The Texas Affordable Baccalaureate Program

min read

Incorporating competency-based and traditional courses, online and hybrid learning, and lower costs than a traditional degree, the Texas Affordable Baccalaureate lets students save thousands of dollars and semesters of time in obtaining a degree in organizational leadership.

article artwork

Rebecca Klein-Collins, Associate Vice President, Research, and Kathleen Glancey, Consultant, Council for Adult and Experiential Learning

A targeted collaboration among higher education entities in Texas addressed a key problem for would-be students and their families: affordability. In January 2014 the Texas Higher Education Coordinating Board (THECB), South Texas College (STC), and Texas A&M University–Commerce (A&M–Commerce) launched the Texas Affordable Baccalaureate (TAB) Program, the state's first competency-based bachelor degree. The program's inaugural degree, an applied baccalaureate in organizational leadership, offers a low-cost alternative to a traditional postsecondary degree. The degree is also designed to provide students with employer-identified 21st-century competencies. While gaining or demonstrating these competencies, students have the opportunity to accelerate their time to completion, reducing costs further.

The program features a blended model that combines competency-based courses and more traditionally formatted courses. Students earn the first 90 credit hours required for the degree through self-paced, online, competency-based modules, and the last 30 credit hours in either a hybrid or online format.

The TAB Student

More than 3.6 million Texans who have earned college credit do not have a degree. The Texas Affordable Baccalaureate Program was designed to help those individuals complete their degrees while also helping associate degree holders and those with considerable work experience earn a bachelor's degree. The degree is also designed to provide an option for first-time students who prefer a self-paced format.

Students in the program commented:

"It has been my miracle I feel like because it fits into what my life is now, which is a full-time employee, a wife, a mother, and now a student. It's taking a much shorter time."

"The 750 dollars was perfect. I said, 'Wow! Nobody's doing that.'"

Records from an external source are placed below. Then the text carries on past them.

Calculations on orthorhombic Lu$_{3}$NbO$_{7}$ in Cmcm, no. 63 with PBEsol (remark: without LO-TO splitting) yield a highest-frequency Γ mode without LO–TO splitting of 910 cm-1.
With BEEF-vdW, we obtain for monoclinic ZrHf$_{2}$S$_{2}$Se$_{4}$ in C2, no. 5 (remark: doubtful) an electron effective mass of 0.58 m_0.
With rVV10, we obtain for trigonal Ti$_{2}$ZrS$_{4}$Se$_{2}$ in P3m1, no. 156 ((0001)-plane biaxial strain: +1%, cell clamped out of plane) a density of states within about 0.2 eV of the Fermi energy of 0.207 states/eV per atom, a strain energy E$_{s}$ of 1.855 meV/atom and an avg. in-plane stress (+ = tension) of 1.376 GPa.
Measurements on AlP (phase not stated) find a band gap of 2.45 eV (approximate). Calculations on AlP in P42/mnm with GW (G₀W₀@r2SCAN) yield a calculated energy band gap of 2.8 eV.
Calculations on trigonal Bi$_{4}$Sb$_{2}$S$_{3}$ in P$\bar{3}$m1, no. 164 (+0.75% (0001) biaxial strain) with PET-OMat-S+D3(BJ) (machine-learned potential) yield a lowest zone-centre optic mode frequency (negative when imaginary) of 22.73 cm-1.
With rVV10, we obtain for Si2STeSe2 in Cm a formation energy from the elements of -0.3 eV/atom.
With r2SCAN, we obtain for tetragonal Ga$_{4}$Al$_{2}$P$_{3}$As$_{3}$ in P$\bar{4}$m2, no. 115 a volume of 22 Å³/atom.
With PBEsol, we obtain for Sr2TlInCl6 in R3 a hole eff. mass (directional harmonic avg.) of 5.153 m_0, a G$_{Hill}$ of 6.02 GPa, an aggregate Young's modulus Y (VRH) of 16.45 GPa, a c$_{11}$ of 34.20 GPa, a c$_{12}$ of 23.18 GPa and a c$_{13}$ of 16.67 GPa.
With PET-MAD-S 1.6 (machine-learned potential), we obtain for HgZn2SSe2 in P3m1 a formation energy from the elements of -0.7 eV/atom.
Calculations on orthorhombic Li$_{3}$ClI$_{2}$ in Imm2, no. 44 with HSE12s yield a calculated direct band gap of 5.277 eV.
With PBEsol, we obtain for HfNbMo2C4 in Cmmm a density of states within about 0.2 eV of the Fermi energy of 0.402 states/eV per atom, a G$_{Hill}$ of 201.5 GPa, an aggregate Young's modulus Y (VRH) of 499.3 GPa, a VRH Poisson's ratio of 0.239, a longitudinal sound speed in the polycrystalline material of 7.736 km s⁻¹ and a polycrystalline shear wave velocity of 4.530 km s⁻¹.
Calculations on La3Sb2Te in P-3m1 (on the lattice of Y3Sb2Te) with r2SCAN yield a ρ$_{ph}$(300 K) in the ab plane of 18.43 μΩ-cm, a phonon-limited resistivity along the c axis at 300 K of 18.02 μΩ-cm, a λ of 0.196 and a conduction-electron mean free path at 300 K of 13.68 nm.
Calculations on cubic ordered Al$_{0.75}$In$_{0.25}$Se in Pm$\bar{3}$m, no. 221 (under uniaxial strain of -0.8% in the [110] direction) with HSE06 (remark: without LO-TO splitting) yield a highest-frequency Γ mode without LO–TO splitting of 187 cm-1.
With r2SCAN, we obtain for orthorhombic SrSn$_{4}$Se$_{3}$S$_{2}$ in Immm, no. 71 a formation energy from the elements of -0.8 eV/atom.
Experiment gives unstrained Ta3Au (Pm-3n) a volume of 17.78 Å³/atom (diffraction). Calculations on A15 Ta3Au in Pm-3n (+1% biaxial strain in the (001) plane) with TM yield a volume of 18 Å³/atom.
With PET-MAD-S 1.6 (machine-learned potential), we obtain for fluorite-type PtAl2 in Fm-3m a lowest zone-centre optic mode frequency (negative when imaginary) of 231.8 cm-1.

"It's stuff I've been doing for a very long time."


In 2011, Texas Governor Rick Perry challenged all Texas institutions of higher education to develop a $10,000 bachelor's degree, inclusive of all materials. The THECB, accepting this challenge, began working with A&M–Commerce and STC to build a new program. A&M–Commerce, a four-year institution, was an early adopter of online education and expressed early interest in developing a competency-based program. STC, a two-year institution, is one of three Texas public community colleges authorized by the Texas Legislature to offer bachelor's degrees in applied technology.

The first task of the TAB leadership team (which included staff from THECB, A&M–Commerce, and STC) was to identify the kind of degree to design and offer, taking into consideration both student demand and local employers' needs. The leadership team examined labor markets and anticipated job growth in the STC and A&M–Commerce regions using data from the Texas Workforce Commission and Bureau of Labor Statistics.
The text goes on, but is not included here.